Because he knew it looked better on the chalkboards outside music venues.
Bob Dylan’s drive to be someone was like that of Elvis before him.
The idea of ordinary life was intolerable.
Breaking his journey from Minnesota to New York in Madison, Wisconsin, he even told a perfect stranger:
“I’m going to be bigger than Elvis.”
Within a few months of arriving in New York, he’d managed to connect with everyone worth knowing in Greenwich Village.
He spent his spare time reading the likes of Faulkner, Graves and Machiavelli.
Kerouac, Burroughs and Dylan Thomas.
Just the type of stuff a college dropout might wish to read.
Along with the poetry of Pound, Eliot, Ferlinghetti and Ginsberg.
Casting himself as a Blakean visionary and romantic.
Heir to an earlier visionary generation.
He divided opinion in the Village.
The older folk singers couldn’t see what the fuss was about.
Which probably signalled that they knew his torch shone brightly.
Dylan attracted the patronage of Albert Grossman, who ran a club called the Gate of Horn in Chicago.
Grossman knew there was money to be made in the folk boom.
And he took Dylan on as a client and removed some of the uncertainty from the star-making process, buying Dylan onto the bill at Gerde’s Folk City on 25 September 1961.
And he made sure that his tame journalist, Robert Shelton, was there.
Shelton was a staffer at the New York Times who had been writing about folk music for several years.
Not just a commentator, but a talent spotter.
Dylan was second on the bill, but the publicity announced him as “the sensational”.
Shelton’s article, in that Sunday’s edition of the New York Times, put Bob Dylan on the map.
Selling almost one and a half million copies.
The headline and picture announced:
“Bob Dylan: a distinctive folk-song stylist.”
And there was no picture of the headliners to boot.
The 20-year-old, who hadn’t even been in the city for a whole year, had arrived.
By 1963, Dylan appeared to be playing perfectly in tune with society and the mood of the American people.
And the heated atmosphere of the fight for equal rights and the fear of possible nuclear war.
He was the voice of a generation:
“I’m on the pavement
Thinking about the government.”
It felt like it had come out of nowhere.
And if all you’d been listening to was Frank Sinatra, then it probably did.
With his unique voice and poetic lyrics, he wasn’t for everyone.
But often that’s the trick.
Trying to get your brand to appeal to everyone is often a big mistake.
Dylan’s audience may be smaller than many, but he has a loyal, hardcore band of enthusiasts who stick with him through thick and thin.
He remains true to what he’s always been about, American roots music.
But he regularly shakes things up, routinely altering his old songs, imbuing them with a new feeling.
Folk’s given a reggae treatment; rock gets a country vibe.
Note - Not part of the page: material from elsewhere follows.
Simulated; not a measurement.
{"material": "amorphous TiO₂", "defect": "Hf in place of Ti", "method": "These results are calculated by density functional theory, in the hybrid HSE06 unless a key names another functional. The film is modelled by 6 periodic cells, with no surface, which were chosen from 8 for a low energy and a wide gap. First the learned potential PET-MAD-S 1.6 quenched them from the melt at about 50 K/ps, with springs to keep hot anions from pairing. r²SCAN then aged each by keeping whichever of over 100 local disturbances lowered it, and r²SCAN+rVV10 relaxed it to zero stress. Plain r²SCAN then relaxed its atoms once more. Each site is a random Ti atom of a cell. The film only relaxes about the defect, and isn't melted or annealed with it, so an impurity that was there during growth may be bonded otherwise. Our plane-wave PAW DFT code relaxed each charge at fixed volume and spin, first in r²SCAN (500 eV) from distorted starts and from the neighbouring charges' structures, and then in HSE06 (450 eV) from the best of those, at Γ. Spin–orbit coupling and zero-point motion are left out. Charged cells have Kumagai and Oba's correction, and vertical levels that of Gake et al., both in our own code, with the film's dielectric constants from perturbation theory in r²SCAN, at Γ in one to three of its cells.", "known_error": "In our tests, mostly on vacancies, H and main-group guests in oxides and nitrides, a site's thermodynamic level in HSE06 moved by 0.05 eV in VASP at the same structures (root mean square), by 0.2 in a cell four times as large, and by 0.2 with 60% more starts, which moved a mean of six sites by 0.1. Most hardly moved, and a few by 1 eV or more. Those starts moved HSE06's vertical levels by 0.4 eV, and formation energies in both HSE06 and r²SCAN by 0.2, apart from two sites in Si₃N₄. Where we compared them, HSE06's gaps of such cells lay from about 1.5 eV under measured ones (SiO₂ and AlN) to about 1 over (Nb₂O₅), so whether a level near an edge is in a real film's gap isn't settled.", "check_against_measurements": "In HSE06, eleven vertical levels in amorphous oxides were 0.9 eV from measured absorption, photoemission and detrapping energies (root mean square), which misses our bar of 0.6, though an absorption also has the attraction that these leave out. The error in a change was 1.2 eV, against 2.1 for predicting none. HSE06's thermodynamic levels in two silicate glasses failed against redox potentials in melts: under 80% of pairs were in order, and changes were worse than predicting none. A melt compensates each charge and these cells don't, and the errors follow the defect's charge, by about 1 eV for each unit.", "definitions": "A level is the Fermi level at which two relaxed charges are equal in energy, whatever barrier lies between them. A vertical level keeps the atoms of its first charge, and has no attraction between electron and hole. Each method's edges are its own highest filled and lowest empty levels of the same cell with nothing added. They can be tail states, and they and the film's own traps can lie on the miscoordinated atoms that a fast quench leaves. U is the level at which a charge gains an electron less that at which it loses one. It is given only at sites where every carrier is on or beside the defect, and the spin on the Hf changes in both steps with no bond between anions made or broken, so its mean needn't be the difference of the mean levels. A carrier counts as spread if under about half of it lies in a sphere of 15 atoms' volume. So small a cell can't hold a shallow, hydrogen-like state. A state with no unpaired electron is spin-restricted. Each method has its own state of each charge, which is the lowest that it found, except that one with a spread carrier has to be 0.7 eV lower to count, and one with a carrier trapped elsewhere 0.5 eV. Charges that weren't tried can be lower, as the film itself can trap further carriers. A bond is any contact within 0.45 Å of the covalent radii's sum that no third atom bridges at over 80°. Formation energies have the Fermi level at the method's own valence edge, and exchange atoms with hcp Hf and ω-Ti. They leave out what the glass itself gained, where undoing the defect shows a gain. If the Hf held all the change, its formal valence would be the charge plus 4. An atom's spin or share is that in its Voronoi cell.", "charges_tried": ["+1", "0", "−1"], "site": "1 of 6", "place_angstrom": [10.35, 5.62, 4.93], "bonds_of_the_Ti_that_was_there_in_r2scan": "O at 1.88, O at 1.92, O at 1.92, O at 1.94, O at 1.95, O at 2.04 Å", "the_host_cells_atoms_by_number_of_bonds_in_r2scan": {"O": {"2": 14, "3": 55, "4": 3}, "Ti": {"4": 1, "5": 11, "6": 22, "7": 2}}, "structure_before_relaxing_made_from_the_r2scan_host": {"lattice_angstrom": [[10.664, 0.099, 0.021], [0.099, 10.546, 0.112], [0.021, 0.118, 11.075]], "positions_angstrom": {"O1": [8.8, 3.4, 10.56], "O2": [9.72, 7.33, 10.16], "O3": [4.75, 6.49, 8.78], "O4": [3.1, 1.81, 10.62], "O5": [5.94, 9.86, 2.09], "O6": [5.13, 2.06, 8.07], "O7": [6.82, 10.5, 8.27], "O8": [3.29, 4.92, 2.75], "O9": [7.16, 10.32, 5.16], "O10": [10.29, 5.09, 1.02], "O11": [1.79, 2.48, 8.04], "O12": [2.86, 7.14, 7.31], "O13": [4.77, 0.85, 5.67], "O14": [10.26, 10.37, 5.11], "O15": [7.7, 7.9, 4.35], "O16": [4.46, 7.49, 2.28], "O17": [3.17, 9.18, 0.49], "O18": [6.52, 1.99, 11.0], "O19": [8.03, 10.03, 11.21], "O20": [10.56, 7.24, 7.83], "O21": [1.97, 7.42, 9.89], "O22": [2.68, 9.36, 2.98], "O23": [3.44, 0.05, 8.22], "O24": [3.84, 6.53, 4.94], "O25": [1.55, 10.35, 9.68], "O26": [4.18, 1.03, 3.21], "O27": [5.15, 9.0, 4.48], "O28": [8.65, 10.0, 3.05], "O29": [1.54, 6.83, 1.8], "O30": [9.84, 3.79, 7.91], "O31": [1.67, 1.27, 3.7], "O32": [7.6, 3.96, 4.65], "O33": [9.68, 2.14, 3.57], "O34": [9.09, 7.87, 1.73], "O35": [2.23, 4.7, 11.14], "O36": [9.08, 6.11, 3.54], "O37": [8.79, 5.57, 6.03], "O38": [9.51, 9.46, 8.94], "O39": [1.17, 9.17, 7.6], "O40": [0.3, 9.16, 2.86], "O41": [4.83, 3.27, 4.34], "O42": [8.1, 3.45, 1.87], "O43": [4.47, 4.78, 6.66], "O44": [0.3, 9.07, 0.34], "O45": [8.47, 1.62, 6.17], "O46": [6.2, 7.94, 11.08], "O47": [2.41, 3.32, 5.16], "O48": [3.74, 4.14, 9.2], "O49": [6.92, 1.63, 3.42], "O50": [5.19, 10.28, 10.47], "O51": [0.47, 2.68, 10.43], "O52": [5.61, 3.86, 1.54], "O53": [7.49, 5.64, 0.33], "O54": [6.21, 4.44, 9.73], "O55": [10.56, 7.53, 4.98], "O56": [2.18, 8.62, 5.2], "O57": [6.32, 6.72, 5.97], "O58": [9.71, 1.13, 1.04], "O59": [5.24, 8.75, 7.02], "O60": [1.5, 4.92, 8.7], "O61": [6.12, 5.5, 3.34], "O62": [4.41, 6.05, 11.19], "O63": [0.78, 4.79, 3.56], "O64": [0.85, 3.05, 1.94], "O65": [8.29, 8.88, 6.92], "O66": [8.31, 1.38, 9.09], "O67": [10.45, 3.67, 5.52], "O68": [1.2, 5.61, 6.14], "O69": [10.38, 1.09, 7.86], "O70": [7.39, 6.85, 8.74], "O71": [2.15, 0.57, 5.9], "O72": [7.06, 3.81, 7.34], "Ti73": [9.82, 2.92, 1.1], "Ti74": [3.1, 5.91, 9.79], "Ti75": [6.64, 3.42, 3.13], "Ti76": [5.33, 3.8, 8.12], "Ti77": [3.32, 10.65, 10.24], "Ti78": [4.73, 5.55, 1.94], "Ti79": [8.93, 7.76, 8.34], "Ti80": [7.44, 5.97, 4.61], "Ti81": [0.98, 4.05, 7.27], "Ti82": [3.41, 1.68, 4.71], "Ti83": [3.72, 8.1, 3.95], "Ti84": [9.38, 8.11, 3.58], "Ti85": [5.81, 10.7, 3.7], "Ti86": [1.64, 8.59, 1.57], "Ti87": [0.62, 2.85, 3.87], "Ti88": [0.65, 8.61, 9.5], "Ti89": [4.6, 6.89, 6.95], "Ti90": [1.29, 10.05, 4.34], "Ti91": [9.83, 2.5, 9.2], "Ti92": [6.24, 6.41, 10.04], "Ti93": [1.54, 0.41, 7.6], "Ti94": [1.39, 4.95, 1.73], "Ti95": [1.28, 7.54, 6.52], "Ti96": [9.12, 6.42, 0.58], "Ti97": [3.77, 4.58, 4.9], "Ti98": [5.05, 0.29, 7.38], "Ti99": [9.4, 9.91, 1.3], "Ti100": [5.06, 8.83, 0.93], "Ti101": [8.68, 0.77, 4.37], "Ti102": [2.23, 3.2, 9.84], "Ti103": [8.46, 3.6, 6.33], "Ti104": [6.75, 8.65, 5.86], "Ti105": [7.0, 3.58, 0.18], "Ti106": [6.84, 0.49, 10.09], "Ti107": [8.76, 10.77, 7.73], "Hf108": [10.35, 5.62, 4.93]}}, "gap_in_hse06_ev": 4.27, "gap_in_r2scan_ev": 3.01, "levels": [{"charges": "+1/0", "above_valence_edge_in_hse06_ev": 0.6, "below_conduction_edge_in_hse06_ev": 3.67, "above_valence_edge_in_r2scan_ev": -0.04, "notes_on_hse06": ["Here the spin changes on the atoms beside the Hf, and hardly on the Hf itself."]}, {"charges": "0/−1", "above_valence_edge_in_hse06_ev": 3.43, "below_conduction_edge_in_hse06_ev": 0.84, "above_valence_edge_in_r2scan_ev": 2.88, "notes_on_hse06": ["Here a carrier lies mainly on the film's atoms beyond the defect's first neighbours at charge −1, in a trap that the film has anyway or that the defect made."]}], "vertical_levels": [{"from_charge": "+1", "to_charge": "0", "above_valence_edge_in_hse06_ev": 2.47, "below_conduction_edge_in_hse06_ev": 1.8}], "gained_by_the_glass_itself_in_hse06_ev": 0.04, "states_in_hse06": [{"charge": "+1", "unpaired_electrons": 1, "carriers": "on or beside the defect", "lowest_of_the_charges_tried_at_fermi_levels": "below 0.60 eV", "formation_energy_in_r2scan_ev": -0.53, "correction_included_in_hse06_ev": 0.26, "bonds_of_the_added_Hf": "O at 1.98, O at 2.06, O at 2.08, O at 2.09, O at 2.16, O at 2.18, O at 2.28 Å", "atoms_with_most_spin": [{"atom": "O36", "spin": 0.84, "from_the_added_atom_angstrom": 2.2, "bonds": "Ti at 1.99, Hf at 2.16 Å"}], "other_minima": [{"uncorrected_energy_over_this_in_hse06_ev": -0.32, "unpaired_electrons": 1, "carriers": "some trapped elsewhere in the film"}], "unpaired_electrons_tried_in_either_method": [1], "starts": {"HSE06": 5, "r²SCAN": 13}, "largest_force_ev_per_angstrom": 0.035, "relaxed_positions_of_atoms_that_moved_over_0.15_angstrom": {"O2": [9.96, 7.22, 9.89], "O3": [4.96, 6.48, 8.72], "O6": [5.3, 1.91, 8.66], "O8": [3.24, 5.02, 2.57], "O9": [7.07, 10.31, 5.03], "O11": [1.77, 2.34, 8.12], "O12": [2.97, 6.81, 7.67], "O13": [4.66, 1.29, 6.09], "O14": [10.13, 10.09, 4.99], "O15": [7.83, 7.7, 4.38], "O17": [3.13, 9.28, 0.6], "O18": [6.66, 2.05, 11.08], "O20": [10.41, 7.05, 6.97], "O22": [2.62, 9.22, 3.14], "O24": [3.74, 6.34, 4.97], "O26": [4.12, 0.83, 3.52], "O28": [8.54, 10.13, 2.93], "O30": [9.87, 3.62, 7.83], "O32": [7.44, 3.89, 4.69], "O33": [9.61, 2.07, 3.68], "O36": [8.9, 5.59, 3.58], "O37": [8.51, 5.49, 6.16], "O38": [9.6, 9.32, 8.81], "O39": [1.28, 8.94, 7.79], "O40": [0.3, 9.5, 2.69], "O41": [4.06, 3.37, 4.3], "O43": [4.61, 4.53, 6.81], "O47": [1.99, 3.09, 5.45], "O49": [6.74, 1.71, 3.33], "O53": [7.67, 5.72, 0.22], "O55": [10.62, 7.47, 4.21], "O56": [2.18, 8.42, 5.31], "O59": [5.34, 9.09, 6.99], "O60": [1.47, 4.75, 8.58], "O63": [1.1, 4.77, 3.69], "O64": [0.76, 3.14, 2.01], "O66": [8.44, 1.32, 9.16], "O67": [10.29, 3.73, 5.47], "O68": [1.53, 5.46, 6.04], "O70": [7.55, 6.92, 8.71], "O71": [2.03, 0.35, 5.93], "O72": [7.06, 3.54, 7.43], "Ti73": [9.91, 3.0, 0.96], "Ti74": [3.23, 6.01, 9.66], "Ti75": [6.78, 3.47, 2.97], "Ti76": [5.41, 3.61, 8.35], "Ti79": [9.05, 7.69, 8.11], "Ti80": [7.27, 5.87, 4.68], "Ti81": [1.05, 3.8, 7.16], "Ti82": [3.36, 1.74, 4.9], "Ti84": [9.3, 8.42, 3.5], "Ti88": [0.71, 8.62, 9.66], "Ti89": [4.62, 6.26, 6.85], "Ti95": [1.61, 7.45, 6.72], "Ti96": [9.26, 6.54, 0.43], "Ti97": [2.85, 4.69, 4.57], "Ti99": [9.39, 10.05, 1.23], "Ti105": [7.14, 3.63, 0.11], "Hf108": [10.31, 5.79, 5.2]}}, {"charge": "0", "unpaired_electrons": 0, "lowest_of_the_charges_tried_at_fermi_levels": "above 0.60 eV and below 3.43 eV", "formation_energy_in_r2scan_ev": -0.57, "bonds_of_the_added_Hf": "O at 2.03, O at 2.05, O at 2.10, O at 2.10, O at 2.12, O at 2.20, O at 2.23 Å", "unpaired_electrons_tried_in_either_method": [0], "starts": {"HSE06": 2, "r²SCAN": 12}, "largest_force_ev_per_angstrom": 0.023, "relaxed_positions_of_atoms_that_moved_over_0.15_angstrom": {"O1": [8.86, 3.46, 10.44], "O2": [10.0, 7.19, 9.79], "O3": [4.92, 6.46, 8.7], "O6": [5.3, 1.91, 8.66], "O8": [3.19, 5.01, 2.54], "O9": [7.05, 10.34, 5.02], "O12": [2.95, 6.82, 7.64], "O13": [4.68, 1.32, 6.08], "O15": [7.42, 7.77, 4.3], "O18": [6.66, 2.03, 11.06], "O20": [10.38, 7.03, 6.95], "O22": [2.68, 9.19, 3.11], "O24": [3.73, 6.31, 4.96], "O26": [4.08, 0.85, 3.53], "O30": [9.88, 3.65, 7.81], "O32": [7.36, 3.83, 4.7], "O33": [9.57, 2.01, 3.69], "O34": [9.1, 7.81, 1.5], "O36": [8.82, 5.93, 3.58], "O37": [8.48, 5.5, 6.09], "O38": [9.6, 9.31, 8.79], "O39": [1.27, 8.96, 7.76], "O40": [0.43, 9.66, 2.63], "O41": [4.01, 3.39, 4.29], "O43": [4.59, 4.5, 6.8], "O45": [8.46, 1.47, 6.18], "O47": [1.95, 3.13, 5.46], "O49": [6.68, 1.69, 3.2], "O53": [7.62, 5.69, 0.19], "O55": [10.44, 7.69, 4.32], "O56": [2.16, 8.4, 5.27], "O57": [6.17, 6.76, 6.05], "O59": [5.31, 9.12, 7.01], "O60": [1.5, 4.8, 8.57], "O63": [1.03, 4.81, 3.66], "O64": [0.72, 3.14, 2.02], "O66": [8.46, 1.31, 9.16], "O67": [10.24, 3.75, 5.43], "O68": [1.49, 5.5, 6.0], "O70": [7.54, 6.94, 8.72], "O71": [2.12, 0.37, 5.94], "O72": [7.08, 3.54, 7.43], "Ti73": [9.89, 2.96, 0.95], "Ti74": [3.18, 6.0, 9.6], "Ti75": [6.76, 3.46, 2.95], "Ti76": [5.41, 3.6, 8.32], "Ti79": [9.03, 7.69, 8.07], "Ti80": [7.25, 5.86, 4.65], "Ti81": [1.03, 3.85, 7.16], "Ti82": [3.33, 1.75, 4.91], "Ti84": [8.99, 7.9, 3.35], "Ti87": [0.49, 2.78, 3.91], "Ti88": [0.71, 8.64, 9.64], "Ti89": [4.59, 6.23, 6.82], "Ti95": [1.58, 7.45, 6.69], "Ti96": [9.24, 6.46, 0.27], "Ti97": [2.8, 4.7, 4.54], "Ti101": [8.74, 0.6, 4.45], "Ti103": [8.35, 3.48, 6.27], "Ti104": [6.6, 8.7, 5.86], "Ti105": [7.12, 3.62, 0.09], "Hf108": [10.25, 5.83, 5.12]}}, {"charge": "−1", "unpaired_electrons": 1, "carriers": "some trapped elsewhere in the film", "lowest_of_the_charges_tried_at_fermi_levels": "above 3.43 eV", "formation_energy_in_r2scan_ev": 2.31, "correction_included_in_hse06_ev": -0.2, "bonds_of_the_added_Hf": "O at 2.03, O at 2.04, O at 2.10, O at 2.10, O at 2.12, O at 2.20, O at 2.23 Å", "atoms_with_most_spin": [{"atom": "Ti74", "spin": 0.85, "from_the_added_atom_angstrom": 5.7, "bonds": "O at 1.97, O at 2.08, O at 2.09, O at 2.12, O at 2.18, O at 2.19, O at 2.26 Å"}], "other_minima": [{"uncorrected_energy_over_this_in_hse06_ev": 0.43, "unpaired_electrons": 1}], "unpaired_electrons_tried_in_either_method": [1], "starts": {"HSE06": 3, "r²SCAN": 12}, "largest_force_ev_per_angstrom": 0.022, "relaxed_positions_of_atoms_that_moved_over_0.15_angstrom": {"O2": [9.95, 7.23, 9.83], "O3": [4.96, 6.44, 8.67], "O6": [5.37, 1.9, 8.66], "O8": [3.18, 5.04, 2.55], "O9": [7.04, 10.36, 5.05], "O12": [2.97, 6.98, 7.58], "O13": [4.68, 1.37, 6.1], "O15": [7.44, 7.8, 4.3], "O18": [6.67, 2.04, 11.09], "O20": [10.39, 7.03, 7.0], "O22": [2.68, 9.24, 3.08], "O24": [3.73, 6.35, 4.93], "O26": [4.12, 0.89, 3.54], "O29": [1.42, 6.94, 1.81], "O32": [7.37, 3.87, 4.71], "O33": [9.58, 2.07, 3.7], "O34": [9.1, 7.84, 1.54], "O36": [8.85, 5.97, 3.6], "O37": [8.48, 5.53, 6.1], "O38": [9.55, 9.34, 8.79], "O39": [1.21, 9.03, 7.72], "O40": [0.41, 9.65, 2.65], "O41": [4.01, 3.42, 4.3], "O42": [8.21, 3.54, 1.82], "O43": [4.54, 4.52, 6.82], "O47": [1.96, 3.15, 5.46], "O49": [6.75, 1.69, 3.25], "O53": [7.6, 5.7, 0.22], "O55": [10.45, 7.73, 4.39], "O56": [2.16, 8.47, 5.25], "O57": [6.15, 6.77, 6.03], "O59": [5.29, 9.14, 7.01], "O60": [1.56, 4.83, 8.57], "O63": [1.02, 4.84, 3.68], "O64": [0.72, 3.17, 2.03], "O67": [10.25, 3.78, 5.46], "O68": [1.51, 5.54, 6.01], "O70": [7.54, 6.91, 8.72], "O71": [2.13, 0.43, 5.94], "O72": [7.08, 3.6, 7.42], "Ti73": [9.9, 2.98, 0.94], "Ti74": [3.11, 5.99, 9.6], "Ti75": [6.79, 3.47, 2.96], "Ti76": [5.4, 3.61, 8.32], "Ti79": [9.01, 7.69, 8.08], "Ti80": [7.26, 5.89, 4.64], "Ti81": [1.05, 3.88, 7.16], "Ti82": [3.34, 1.79, 4.92], "Ti84": [9.01, 7.95, 3.39], "Ti88": [0.68, 8.7, 9.64], "Ti89": [4.58, 6.26, 6.85], "Ti95": [1.57, 7.53, 6.67], "Ti96": [9.22, 6.48, 0.3], "Ti97": [2.81, 4.74, 4.54], "Ti104": [6.6, 8.71, 5.86], "Hf108": [10.26, 5.86, 5.15]}}]}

Refresh your brand by experimenting with new ways to talk to your audience.
It keeps your brand alive and invigorated.
It helps you to decide what works and what doesn’t.
The key is to align it behind a core idea or vision.
Then play.
Dylan knew from way back that it was all about image, a word often viewed as superficial.
But exchange image for identity, personality or distinctiveness and you get the point.
He knew that by casting himself as poet-visionary, he needed a swagger and a name to go with it.
As Fast Company said:
“A bad, boring, or sound-alike name dramatically dilutes the brand equity and potency.”
Often, a name is a signal conveying how an organisation thinks and behaves, in a nutshell.
At its best, it’s a boiling-down of an organisation’s position or purpose, alluding to or setting expectations.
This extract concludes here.